Hence I think the question for a silent auto-updater is not primarily a question of ethics. It is a question of necessary constraints to make sense and to make it work well. This involves aspects like
- security
- user perceiption
- backwards compatibility
- responsibility for trouble shooting (and I mean this in both directions, for bugs which are fixed by an auto-update, or issues which are introduced by one)
- communicating changes in the app
- and sometimes even legal aspects
which have to be balanced. Hence it depends a lot on the specific kind of application, the specific kind of updates, the kind of data managed by the application and also the organizational environment where the application runs.
Note that almost any web app does silently autoupdates. Companies like Facebook, Google, Microsoft or Amazon do regulary updates in the background or their major web apps, and you don't even notice (but this is also true for every smaller vendor's web app - users don't get a choice which version runs on the vendors server, and vendors rarely do different updates for different users). Also, most mobile apps do updates in the background (not completely silent, but almost unintrusive).
IMHO silent auto-updates make most sense when they restrict themselves to unintrusive changes like bug fixes. This makes sure that users are not stumbling about astonishing changes to the user interfaces. It also minimizes the risk of getting new bugs automatically, since new bugs are way more likely to occur in new features than in old ones. Updates which make changes to the UI which are not fully self-explanatory should be clearly advertised, telling the user what they get before they install the new version.
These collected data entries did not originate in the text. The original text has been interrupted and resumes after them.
Computed values

- HfO2 on Ga-terminated GaAs(001), mean line of the regular Hf atoms inside the amorphous HfO2 in a stack: PBEsol on HSE06 geometries (remark: one small model of the interface; the frozen core made Hf's shifts 21% too large in test molecules) standard deviation of the initial-state Hf 4f core-level shift across atoms 0.26 eV
- HfO₂ on the In-terminated (001) face of InAs, mean line of the regular Hf atoms inside the amorphous HfO2 in a stack: PBEsol on HSE06 geometries (remark: one small model of the interface; the frozen core made Hf's shifts 21% too large in test molecules) standard deviation of the initial-state Hf 4f core-level shift across atoms 0.32 eV
- amorphous HfO₂ sandwiched between W(110) electrodes with 6.2 additional O atoms/nm², mean line of the regular Hf atoms 3 to 5.5 Å from the metal in the amorphous HfO2 in a stack: PBEsol on r²SCAN geometries (remark: one small model of the interface; the stack has a lower, rebuilt form; the frozen core made Hf's shifts 21% too large in test molecules) standard deviation of the initial-state Hf 4f core-level shift across atoms 0.20 eV
- HfSiO₄/Si(001) interface, mean line of the regular Hf atoms inside the amorphous HfSiO4 in a stack: PBEsol on HSE06 geometries (remark: one small model of the interface; the frozen core made Hf's shifts 21% too large in test molecules) standard deviation of the initial-state Hf 4f core-level shift across atoms 0.38 eV
- Hf₀.₅Zr₀.₅O₂ (orthorhombic, (100) orientation) on SiO₂ (amorphous), mean line of the regular Hf atoms inside the orthorhombic Hf0.5Zr0.5O2 in a stack: PBEsol on HSE06 geometries (remark: one small model of the interface; the alloy is an ordered stand-in; the frozen core made Hf's shifts 21% too large in test molecules) standard deviation of the initial-state Hf 4f core-level shift across atoms 0.10 eV
- TaC–monoclinic HfO₂–TaC junction with all three layers (001)-oriented, mean line of the regular Hf atoms 3 to 5.5 Å from the metal in the monoclinic HfO2(001) in a stack: PBEsol on r²SCAN geometries (remark: one small model of the interface; the frozen core made Hf's shifts 21% too large in test molecules) standard deviation of the initial-state Hf 4f core-level shift across atoms 0.35 eV
- orthorhombic Hf0.5Zr0.5O2 between W(001) electrodes with 6.0 more O per nm², mean line of the regular Hf atoms 3 to 5.5 Å from the metal in the orthorhombic Hf0.5Zr0.5O2 in a stack: PBEsol on r²SCAN geometries (remark: one small model of the interface; the stack has a lower, rebuilt form; the frozen core made Hf's shifts 21% too large in test molecules) standard deviation of the initial-state Hf 4f core-level shift across atoms 0.16 eV
- HfO₂ (orthorhombic, (100) orientation) on Al₂O₃ (amorphous), mean line of the regular Hf atoms inside the orthorhombic HfO2 in a stack: PBEsol on HSE06 geometries (remark: one small model of the interface; the frozen core made Hf's shifts 21% too large in test molecules) standard deviation of the initial-state Hf 4f core-level shift across atoms 0.09 eV
- amorphous HfO2 between TaN(001) electrodes, mean line of the regular Hf atoms 3 to 5.5 Å from the metal in the amorphous HfO2 in a stack: PBEsol on r²SCAN geometries (remark: one small model of the interface; the frozen core made Hf's shifts 21% too large in test molecules) standard deviation of the initial-state Hf 4f core-level shift across atoms 0.42 eV
- amorphous HfO2 between Ti3AlC(001) electrodes, mean line of the regular Hf atoms 3 to 5.5 Å from the metal in the amorphous HfO2 in a stack: PBEsol on r²SCAN geometries (remark: one small model of the interface; the frozen core made Hf's shifts 21% too large in test molecules) standard deviation of the initial-state Hf 4f core-level shift across atoms 0.31 eV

Be aware that any update does not only fix bugs, it can also introduce new ones (up to the point where the auto-updating does not work any more). Hence It also a good idea to provide a the option of manually installing an earlier version as a fallback in case that helps. That, however, works best when your application behaves backwards compatible. The update to a newer version shall not forbid to go back again to an earlier one because some data schema was changed in a way the older app cannot process the persistent data any more.